DOJ Weighs Breakup of Google for ‘Unlawful Conduct’ in Search-Engine Dominance

The U.S. Department of Justice said it’s considering breaking up Google to dismantle the company’s search engine monopoly.

“The starting point for addressing Google’s unlawful conduct is undoing its effects on search distribution,” the DOJ said in a late Tuesday filing. “For more than a decade, Google has controlled the most popular distribution channels, leaving rivals with little-to-no incentive to compete for users.”

To make online search more competitive, the DOJ said it may ask a federal judge to separate Google’s businesses, including its Chrome browser, Play app store and Android operating system.
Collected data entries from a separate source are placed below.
DFT results

At the GGA-PBEsol level, neutral V_Ir (site 3 of 3) in WIr₂Rh [Amm2, no. 38] (simulation box of 32 atoms) shows a N(E) within ~0.4 eV of EF of 0.613 states/eV per atom.
According to r2SCAN+SOC, Ga substituting for Pt (site 1 of 3) in PtPdSi [Pm] (1 in 12) has a N(E) within ~0.4 eV of EF of 0.169 states/eV per atom.
At the HSE12 level, neutral Hᵢ in Sr₂Mg₅Si₃ [P4mm, no. 99] (simulation box of 30 atoms) shows a N(E) within ~0.4 eV of EF of 0.159 states/eV per atom.
At the HSE06 hybrid DFT level, In3GaAs4 [Pm-3m] shows a N(E) within ~0.4 eV of EF of 0.433 states/eV per atom.
According to r2SCAN meta-GGA, Zn_Si (next to 5 Ir and 4 Ta) in TaIrSi [P2₁/m, no. 11] (substitution level 1/12) has a N(E) within ~0.4 eV of EF of 0.388 states/eV per atom.
At the GGA-PBEsol level, Li substituting for Zn (site 1 of 2) in Ti12AgZn3 [P4/mmm] (1 in 6) shows a N(E) within ~0.4 eV of EF of 1.348 states/eV per atom.
According to GGA-PBEsol, Mn₂CuCoSe₄ [P4̄2m, no. 111] (remark: doubtful) has a N(E) within ~0.4 eV of EF of 0.579 states/eV per atom, a spin polarisation of the electronic states near the Fermi level of 56.40 %, a maximum spin magnetic moment on a single atom of 3.538 μB, a magnetocrystalline anisotropy energy E_MCA (positive favors an easy axis) of 0.073 meV per atom, an E_MCA/V (easy axis positive) of 0.557 MJ/m³ and an orbital magnetic moment of the most magnetic element of 0.019 μB.
At the SG4 level, neutral V_In in InNiSb [F4̄3m, no. 216] (simulation box of 24 atoms) (remark: doubtful) shows a N(E) within ~0.4 eV of EF of 0.422 states/eV per atom.
According to GGA-PBEsol, Ga substituting for Si (4-fold site) in CoNi2Si6 [C2/m] (1 in 24) has a N(E) within ~0.4 eV of EF of 0.180 states/eV per atom.
According to GGA-PBEsol, As_Ge in Hf₃Zr₂Ge₃ [P6₃/mcm, no. 193] (substitution level 1/12) has a N(E) within ~0.4 eV of EF of 0.525 states/eV per atom.
According to r2SCAN+D3(BJ)-ATM, neutral Agᵢ in Ag₆TeO₈ [R3̄, no. 148] (simulation box of 30 atoms) has a N(E) within ~0.4 eV of EF of 0.320 states/eV per atom.
According to GGA-PBEsol, Co_Pd (next to 12 Pd) in CaPd₇ [Fm3̄m, no. 225] (substitution level 1/28) has a N(E) within ~0.4 eV of EF of 1.107 states/eV per atom and a maximum spin magnetic moment on a single atom of 2.175 μB.
At the DFT-LDA level, Si_C in MgScZr₂C [P4/mmm, no. 123] (substitution level 1/6) shows a N(E) within ~0.4 eV of EF of 0.786 states/eV per atom.
At the BEEF-vdW level, neutral Si_Cr in LaCr₂Si₂C [P4/mmm, no. 123] (simulation box of 24 atoms) shows a N(E) within ~0.4 eV of EF of 0.641 states/eV per atom, a spin polarisation of the electronic states near the Fermi level of 4.86 %, a net spin magnetic moment per cell of 3.874 μB and a maximum spin magnetic moment on a single atom of 0.862 μB.
According to DFT-LDA, Sr_Ba in BaPt₂In [P6₃/mmc, no. 194] (substitution level 1/8) (remark: doubtful) has a N(E) within ~0.4 eV of EF of 0.408 states/eV per atom.
According to HSE06 hybrid DFT, MgRhNiIn [F-43m] has a N(E) within ~0.4 eV of EF of 0.323 states/eV per atom.
According to r2SCAN+rVV10, neutral V_Al in Pt₂CuAl₂ [P4/mbm, no. 127] (simulation box of 30 atoms) has a N(E) within ~0.4 eV of EF of 0.243 states/eV per atom.
At the HSE06 hybrid DFT level, V₇Ni [I4/mmm, no. 139] shows a N(E) within ~0.4 eV of EF of 0.749 states/eV per atom.
At the BEEF-vdW level, Co6BSn2 [Fm-3m] shows a N(E) within ~0.4 eV of EF of 1.171 states/eV per atom, a spin polarisation of the electronic states near the Fermi level of -38.29 % and a maximum spin magnetic moment on a single atom of 0.589 μB.
According to HSEsol, MgRu2B2 [P4/mbm] has a N(E) within ~0.4 eV of EF of 0.225 states/eV per atom.
At the r2SCAN+D3(BJ) level, a neutral Zr-on-Rh antisite (site 4 of 5) in ScZr3Rh12 [P4/mmm] (32-atom cell) shows a N(E) within ~0.4 eV of EF of 0.745 states/eV per atom.
According to TM, Ru_Pt in L12 MnPt₃ (substitution level 1/24) (remark: doubtful) has a N(E) within ~0.4 eV of EF of 0.798 states/eV per atom, a spin polarisation of the electronic states near the Fermi level of 26.77 %, a net spin magnetic moment per cell of 32.27 μB and a maximum spin magnetic moment on a single atom of 3.810 μB.
At the HISS level, Co₃CuAu₅In₆ [P31m, no. 157] (middle dopant–dopant configuration) shows a N(E) within ~0.4 eV of EF of 0.213 states/eV per atom, a spin polarisation of the electronic states near the Fermi level of -14.22 % and a maximum spin magnetic moment on a single atom of 1.999 μB.
At the WC level, CaCd₃Zn₂N₂As₂ [Pm, no. 6] shows a N(E) within ~0.4 eV of EF of 0.129 states/eV per atom.
According to HSE06 hybrid DFT, Y_Ti in Ti₂C (dititanium carbide) [Fd3̄m, no. 227] (dopant: Y, 12.5%) has a N(E) within ~0.4 eV of EF of 0.407 states/eV per atom.
According to r2SCAN+SOC, Sb substituting for Si in Ba2Ga3Si [P-6m2] (1 in 4) has a N(E) within ~0.4 eV of EF of 0.453 states/eV per atom.
According to r2SCAN+SOC, neutral In_Pd in Zr₂PtPdCu₂In₂ [P4̄m2, no. 115] (simulation box of 32 atoms) has a N(E) within ~0.4 eV of EF of 0.293 states/eV per atom.
At the r2SCAN meta-GGA level, neutral V_Co in TiRuCoGe [F4̄3m, no. 216] (simulation box of 32 atoms) (remark: doubtful) shows a N(E) within ~0.4 eV of EF of 0.350 states/eV per atom, a spin polarisation of the electronic states near the Fermi level of 69.65 %, a net spin magnetic moment per cell of 5.095 μB and a maximum spin magnetic moment on a single atom of 1.157 μB.
At the r2SCAN+SOC level, neutral Cᵢ in La₃Cu₄P₄ [Immm, no. 71] (simulation box of 33 atoms) shows a N(E) within ~0.4 eV of EF of 0.317 states/eV per atom.
According to GAM, C_N (next to 3 Hf and 3 Mo) in HfZr₂MoN₄ [P3m1, no. 156] (substitution level 1/16) has a N(E) within ~0.4 eV of EF of 0.513 states/eV per atom.
At the HSE06 hybrid DFT level, Ti_Y in YCo₂Ga₂ [Cmme, no. 67] (substitution level 1/6) shows a N(E) within ~0.4 eV of EF of 0.426 states/eV per atom.
At the r2SCAN meta-GGA level, neutral V_Ta (next to 3 Ag, 9 Co and 4 Ta) in Ta₄Co₇Ag [R3̄m, no. 166] (simulation box of 36 atoms) shows a N(E) within ~0.4 eV of EF of 1.026 states/eV per atom, a spin polarisation of the electronic states near the Fermi level of -6.59 % and a maximum spin magnetic moment on a single atom of 1.701 μB.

That move would prevent the company from using its products and features to “advantage Google search and Google search-related products and features,” the department noted.

Nearly 90% of online searches in the U.S. go through Google. But as The Wall Street Journal reported earlier this week, Google is starting to lose some of its dominance over search revenue to Amazon and TikTok, among other competitors. In 2025, Google’s cut of U.S. search ads is expected to drop below 50% for the first time in more than a decade, according to eMarketer projections shared with WSJ.

Google, in a blog post on Wednesday, said the DOJ’s filing called for “radical changes” that were unnecessary.

“This is the start of a long process and we will respond in detail to the DOJ’s ultimate proposals as we make our case in court next year,” the company wrote. “However, we are concerned the DOJ is already signaling requests that go far beyond the specific legal issues in this case.”

Shares of Alphabet, Google’s parent company, were down 2.2% a few hours into trading on Wednesday.

The DOJ’s filing came after a federal judge in August ruled Google broke antitrust laws in an effort to maintain its monopoly on Internet searches.

“Google is a monopolist and it has acted as one to maintain its monopoly,” U.S. District Judge Amit Mehta ruled, four years after the Department of Justice initially sued the tech company. Judge Mehta is expected to make his recommendations for addressing Google’s search dominance by next summer.

The DOJ, in its Tuesday filing, said it was also “considering remedies,” like blocking Google from paying Apple to be the default browser on iPhones, that could encourage search competition.